A total of about 56,000 people attended celebrations on the Parliament Hill Monday, including a capacity crowd of 30,000 for the evening show and fireworks. Just who will be hosting the next year's party remains an open question. Canadians will decide this this fall in a general election. (Justin Tang/Canadian Press)

The 2019 campaign coming into focus one day at a time

Every day you can feel it coming just a little bit closer.

Canadians go to the polls in the fall in a general election in which Prime Minister Justin Trudeau will be trying to recapture all those seats and all the popularity he won back in 2015.

It won’t be easy.

Trudeau’s Liberals currently trail the opposition Andrew Scheer’s Conservatives by about five percentage points according to the CBC Canada Votes 2019 Poll Tracker.

Meanwhile, Jagmeet Singh’s New Democratic Party is a mere two percentage points ahead of Elizabeth May’s Green Party.

Monday was Canada Day, no better time to hit the hustings to test proposals and personas that might connect with voters.

Federal party leaders – including, from left, the Greens’ Elizabeth May, Conservative Andrew Scheer, Liberal Justin Trudeau and New Democrat Jagmeet Singh – face an electorate anxious about the cost of living and concerned about the environment, according to a poll for CBC News. (Canadian Press/Associated Press photos)

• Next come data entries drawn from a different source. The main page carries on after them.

Relaxed structures: Si0.40625Ge0.59375/Ge on Ge(001)

Each layer is strained to the substrate's lattice, and an alloy is one quasirandom cell.

A superlattice of the two layers (Ge77Si19), relaxed in r2SCAN:
96
Lattice="7.9903 0 0 0 7.9903 0 0 0 33.4067" pbc="T T T"
Si 3.976 0.004 0.678
Si 4 3.991 0.659
Ge 7.985 3.997 0.671
Si 0.019 7.989 0.687
Ge 5.989 0.021 2.032
Ge 2.03 3.999 2.032
Si 2.001 7.988 1.997
Ge 5.96 3.974 2.059
Ge 2.002 1.96 3.394
Si 5.988 1.991 3.418
Ge 2.029 6.032 3.409
Ge 5.963 5.999 3.452
Ge 4.02 1.983 4.789
Ge 7.966 1.987 4.791
Ge 0.015 6.002 4.816
Si 3.981 6.005 4.812
Ge 7.987 0.004 6.241
Ge 0.028 3.989 6.209
Ge 3.966 4.018 6.17
Ge 3.998 7.965 6.201
Si 2.015 0.025 7.571
Si 2.01 3.969 7.575
Ge 5.979 4.027 7.582
Si 5.975 7.961 7.578
Si 2.034 1.993 8.902
Ge 5.957 1.963 8.931
Ge 2.028 5.997 8.908
Si 5.961 6.028 8.938
Ge 0.036 1.963 10.27
Si 3.961 1.99 10.29
Si 4.015 6.002 10.295
Ge 7.967 6.029 10.278
Si 3.967 0.004 11.617
Si 3.999 3.992 11.588
Ge 7.986 3.995 11.64
Si 0.027 0.001 11.667
Ge 5.979 0.029 12.983
Ge 2.039 4.007 12.983
Ge 5.95 3.967 13.008
Si 2.011 7.981 12.97
Ge 2.01 1.968 14.346
Si 5.981 1.992 14.376
Ge 2.039 6.025 14.381
Ge 5.954 5.999 14.394
Ge 7.968 1.993 15.735
Ge 4.017 1.986 15.756
Ge 0.004 5.997 15.76
Si 3.994 6.004 15.782
Ge 3.994 4.015 17.144
Ge 7.986 0.004 17.168
Ge 0.001 3.99 17.158
Ge 3.999 7.969 17.163
Ge 1.999 0.002 18.574
Ge 2.001 3.993 18.568
Ge 5.989 3.999 18.567
Ge 5.991 7.986 18.582
Ge 2 1.999 19.986
Ge 5.99 2 19.984
Ge 1.997 5.991 19.983
Ge 5.994 5.99 19.99
Ge 0 1.999 21.396
Ge 3.995 1.998 21.4
Ge 0.001 5.991 21.4
Ge 3.994 5.992 21.399
Ge 0 0.001 22.811
Ge 3.995 0 22.812
Ge 0.001 3.994 22.812
Ge 3.995 3.995 22.813
Ge 1.997 0 24.226
Ge 5.993 0 24.225
Ge 1.997 3.995 24.226
Ge 5.993 3.995 24.225
Ge 1.997 1.998 25.64
Ge 5.993 1.998 25.639
Ge 1.997 5.992 25.639
Ge 5.993 5.992 25.638
Ge 0 1.999 27.054
Ge 3.995 2 27.052
Ge -0.001 5.992 27.053
Ge 3.996 5.991 27.051
Ge 0.001 -0.001 28.465
Ge 3.995 0 28.46
Ge 3.996 3.995 28.469
Ge 7.989 3.996 28.47
Ge 5.99 0 29.872
Ge 1.998 3.996 29.882
Ge 5.993 3.995 29.888
Ge 2.001 7.989 29.875
Ge 2 1.994 31.288
Ge 5.991 1.988 31.295
Ge 2.001 5.997 31.295
Ge 5.989 6.002 31.293
Ge 0.004 1.969 32.703
Ge 3.992 1.993 32.715
Ge 3.998 5.997 32.722
Ge 7.988 6.021 32.702

Relaxed structures: ZrTiSe2Te2

Sheets with different numbers of layers were taken from layered ZrTiSe2Te2, stacked as in the bulk. Each sheet stands free in vacuum, and its atoms and in-plane lattice relaxed.

ZrTiSe2Te2 (Pm), relaxed in r2SCAN+D3(BJ):
{"group": "Pm", "cell": {"a": 9.208, "b": 3.748, "c": 9.217, "beta": 90.59}, "sites": [["Se", "1a", 0.7863, 0, 0.4612], ["Se", "1b", 0.0363, 0.5, 0.1926], ["Se", "1b", 0.4675, 0.5, 0.3053], ["Se", "1b", 0.9595, 0.5, 0.8101], ["Te", "1a", 0.2024, 0, 0.5159], ["Te", "1a", 0.2978, 0, 0.9797], ["Te", "1a", 0.6985, 0, 0.0272], ["Te", "1b", 0.5525, 0.5, 0.7083], ["Ti", "1a", 0.5062, 0, 0.489], ["Ti", "1a", 0.9963, 0, 0.0012], ["Zr", "1b", 0.2399, 0.5, 0.7498], ["Zr", "1b", 0.7568, 0.5, 0.2597]]}

ZrTiSe2Te2 (Pm), relaxed in rVV10:
{"group": "Pm", "cell": {"a": 9.26, "b": 3.785, "c": 9.284, "beta": 91.15}, "sites": [["Se", "1a", 0.7897, 0, 0.464], ["Se", "1b", 0.0387, 0.5, 0.1951], ["Se", "1b", 0.4654, 0.5, 0.3026], ["Se", "1b", 0.9568, 0.5, 0.8077], ["Te", "1a", 0.1997, 0, 0.5136], ["Te", "1a", 0.3002, 0, 0.9815], ["Te", "1a", 0.6966, 0, 0.0259], ["Te", "1b", 0.5539, 0.5, 0.7096], ["Ti", "1a", 0.5065, 0, 0.4882], ["Ti", "1a", 0.9963, 0, 0.0013], ["Zr", "1b", 0.2388, 0.5, 0.7496], ["Zr", "1b", 0.7575, 0.5, 0.2608]]}

A sheet of ZrTiSe2Te2 (Pm), 1 layer, relaxed in r2SCAN+D3(BJ):
12
Lattice="3.7607 0 0 0 13.0782 0 0 0 16.689" pbc="T T F"
Te 0 10.958 6.492
Te 0 4.468 6.571
Se 1.88 0.992 6.903
Se 1.88 7.557 6.893
Zr 1.88 3.215 8.349
Ti 0 6.647 8.357
Zr 1.88 9.798 8.381
Ti 0 13.051 8.351
Se 1.88 12.025 9.819
Se 0 8.704 9.899
Te 1.88 5.528 10.114
Te 0 2.066 10.203

A sheet of ZrTiSe2Te2 (Pm), 1 layer, relaxed in rVV10:
12
Lattice="3.7854 0 0 0 13.1844 0 0 0 16.689" pbc="T T F"
Te 0 4.509 6.533
Te 0 11.038 6.468
Se 1.893 1 6.862
Se 1.893 7.627 6.866
Zr 1.893 3.234 8.336
Ti 0 13.152 8.342
Ti 0 6.703 8.355
Zr 1.893 9.879 8.402
Se 0 8.771 9.945
Se 1.893 12.132 9.851
Te 1.893 5.563 10.139
Te 0 2.09 10.23

A sheet of ZrTiSe2Te2 (Pm), 2 layers, relaxed in r2SCAN+D3(BJ):
24
Lattice="3.7567 0 0 0 13.0714 0 0 0 23.1786" pbc="T T F"
Te 0 4.464 6.54
Te 0 10.935 6.504
Se 1.878 0.972 6.885
Se 1.878 7.57 6.87
Zr 1.878 3.2 8.323
Ti 0 6.642 8.325
Ti 0 13.03 8.34
Zr 1.878 9.782 8.402
Se 1.878 12.019 9.824
Se 0 8.681 9.916
Te 1.878 5.527 10.057
Te 0 2.057 10.172
Te 0 11.015 13.035
Te 0 4.381 13.077
Se 1.878 1.037 13.404
Se 1.878 7.508 13.37
Ti 0 0.089 14.845
Ti 0 6.504 14.847
Zr 1.878 9.737 14.79
Zr 1.878 3.244 14.962
Se 1.878 5.509 16.339
Se 0 2.117 16.453
Te 1.878 12.028 16.59
Te 0 8.621 16.669

A sheet of ZrTiSe2Te2 (Pm), 2 layers, relaxed in rVV10:
24
Lattice="3.7896 0 0 0 13.1889 0 0 0 23.1786" pbc="T T F"
Te 0 4.503 6.495
Te 0 11.026 6.462
Se 1.895 0.98 6.836
Se 1.895 7.641 6.826
Zr 1.895 3.221 8.305
Ti 0 6.703 8.31
Ti 0 13.14 8.321
Zr 1.895 9.867 8.4
Se 1.895 12.126 9.843
Se 0 8.76 9.945
Te 1.895 5.574 10.069
Te 0 2.075 10.19
Te 0 11.113 13.004
Te 0 4.414 13.073
Se 1.895 7.577 13.341
Se 1.895 1.054 13.39
Zr 1.895 9.825 14.787
Ti 0 0.093 14.853
Ti 0 6.569 14.856
Zr 1.895 3.28 15
Se 1.895 5.57 16.387
Se 0 2.129 16.509
Te 1.895 12.127 16.628
Te 0 8.709 16.708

Trudeau, reacting to the the results of a recent CBC poll that found nearly 75 per cent of Canadians are concerned about the future, notably the cost of living and the ill-effects of climate change, warned against anyone trying to “amplify” those fears.

In an interview prior to addressing a Canada Day rally in Ottawa, he told the CBC’s Catherine Tunney, “That anxiety is real.”

“There’s a lot of people struggling to make ends meet, a lot of people worried about their future, about their kids’ future, about their retirement, about reconciliation, all sorts of things, especially climate change,” he said.

Scheer spent Monday campaigning across the country, beginning in New Brunswick and finishing in Kelowna, BC.

The Tories say cuts in government spending will leave more money in Canadians’ pockets.

Singh spent the day around his BC home riding of Burnaby South.

The NDP platform includes expanding health care.